The family of Candace Rough Surface has been ripped apart by this crime and still feels the intense pain caused by her death as was obvious at a recent rally against violence against women, held in Mobridge.
A child grew up without a mother, a granddaughter was robbed of knowing her grandmother, other family members talked about a life taken away by the actions of two young men. In their eyes, no punishment was too severe for those responsible.
This scenario plays out too often in this country, in our state and in our neighborhoods. Every day there are reports of women disappearing only to be found to have been murdered.
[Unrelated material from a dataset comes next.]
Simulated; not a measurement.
{"formula": "Ba2Ir2In", "space_group": "C2/c", "property": "plasma frequency and Fermi velocity", "method": {"name": "r²SCAN", "program": "Our DFT code and BoltzTraP2 26.3.1", "known_error": "In our tests on 28 metals, its plasma frequencies missed the measured ones by 13% in the median and were mostly too high, most of all in the magnets Fe and FeSn, at 1.7 and 2.6 times the measured."}, "notes": ["BoltzTraP2 interpolated the bands from 608 irreducible k-points. The sums over the Fermi surface are at 300 K, without spin–orbit coupling. The plasma frequency is Drude's, unscreened. All electrons are taken to have one mean free path λ, which isn't calculated. Correlations that make electrons heavier are left out."], "structure": {"cell": {"a": 10.559, "b": 6.42, "c": 8.214, "beta": 102.41}, "sites": [["Ba", "8f", 0.1463, 0.1369, 0.1412], ["Ir", "8f", 0.1476, 0.343, 0.5099], ["In", "4e", 0, 0.5853, 0.25]], "relaxed_in": "r²SCAN", "starting_structure": "a calculated one from the Alexandria database"}, "values": {"plasma_frequency_eV": 2.59, "rms_fermi_velocity_1e5_m_per_s": 3.74, "resistivity_times_mean_free_path_1e-16_ohm_m2": 30.4, "lowest_plasma_frequency_eV": 1.89, "highest_plasma_frequency_eV": 3.32, "resistivity_times_mean_free_path_along_best_axis_1e-16_ohm_m2": 20.2, "resistivity_times_mean_free_path_along_worst_axis_1e-16_ohm_m2": 48.7}, "ground_state": {"method": "r²SCAN", "program": "our DFT code", "energy_above_hull_meV_per_atom": 80, "magnetic_order": "none"}, "repeats": [{"of": "a sum over the Fermi surface", "report": ["Fermi surface at 300 K, on the structure that our DFT code relaxed, by BoltzTraP2 on VASP's bands in r²SCAN without spin–orbit coupling.", "The plasma frequency is 3.32 eV at 12° from a, 2.34 along b and 1.89 at 12° from the normal to the ab plane, with a root mean square of 2.59. The root-mean-square velocity is 3.74 × 10⁵ m/s. On its own k-mesh and at 300 K, this sum has 0.50 states per eV and atom at the Fermi level.", "With one mean free path for all electrons, the resistivity times that path is 20.2 × 10⁻¹⁶ Ω m² at 13° from a, 34.6 along b and 48.8 at 13° from the normal to the ab plane, with a harmonic mean of 30.4.", "Each run chooses its own uniform k-mesh, which here has 2,250 points, so part of any difference from another run may be the mesh's."], "run_times": {"this_calculation": ["BoltzTraP2, band interpolation and Boltzmann transport, 3 runs (10 atoms, 5 bands): from 3 s (86 irreducible k-points) to 4 s (218 irreducible k-points) on 4 vCPUs, summing to 10 s."]}}], "notes_on_the_results": {"notes": ["The plasma frequency is 3.32 eV at 12° from a, 2.34 along b and 1.89 at 12° from the normal to the ab plane, with a root mean square of 2.59. On their own k-mesh, these sums have 0.50 states per eV and atom at the Fermi level.", "The resistivity times λ is 20.2 × 10⁻¹⁶ Ω m² at 13° from a, 34.6 along b and 48.7 at 13° from the normal to the ab plane, with a harmonic mean of 30.4."]}, "run_times": {"this_property": ["Our DFT code, r²SCAN single point with band energies, 5 runs (10 atoms, 192 k-points): from 11 s (bands at 86 k-points) to 32 s (bands at 608 k-points) on 16 vCPUs (AMD EPYC), summing to 2.0 min.", "BoltzTraP2, band interpolation and Boltzmann transport, 3 runs (10 atoms, 5 bands): from 2 s (86 irreducible k-points) to 4 s (608 irreducible k-points) on 4 vCPUs (AMD EPYC), summing to 9 s.", "Together these used 32 vCPU-minutes."]}}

The majority of the time, these women are killed at the hands of a man, often someone they knew or someone they trusted.
For those who live with the aftermath of these crimes, no punishment may seem enough to help ease their pain.
Weatherman was driving a vehicle that hit McCollam’s head on, killing her as she drove to work. He got a plea deal that seemed to some in our community to be a slap on the wrist. The sentence was part of a plea agreement reached when he agreed to admit to felony manslaughter. He received a 10-year suspended prison term. He must serve 120 days in jail.
That is not a state prison, it is a county jail. He admitted he was in the wrong, causing her death, and will have his freedom taken away for three months.
There are other conditions, but the fact still remains he will be free to live his life.
We know he will serve probation, must participate in a safe driving program and talk to school children about his responsibility in her death.
We don’t know him. We don’t know how he will be effective for causing her death.
We do know how it has impacted her family, her friends and our community. We live with it, as does the family, friends and our community with the aftermath of Candace’s death.
In these cases, some have voiced their outrage with the justice system. They have taken to social media to condemn the outcomes of these crimes. It is a platform for them to have their voice heard. We may not agree with some of what has been said, but it is something those who grieve feel they need to do.
We should have patience and compassion for all who are involved, including the families of these three men. They too, in ways we can only imagine, have been impacted because of the actions of their relatives.
We may feel injustice has occurred and that is our right.
Using compassion and patience for all involved is the best way to help others pull through this.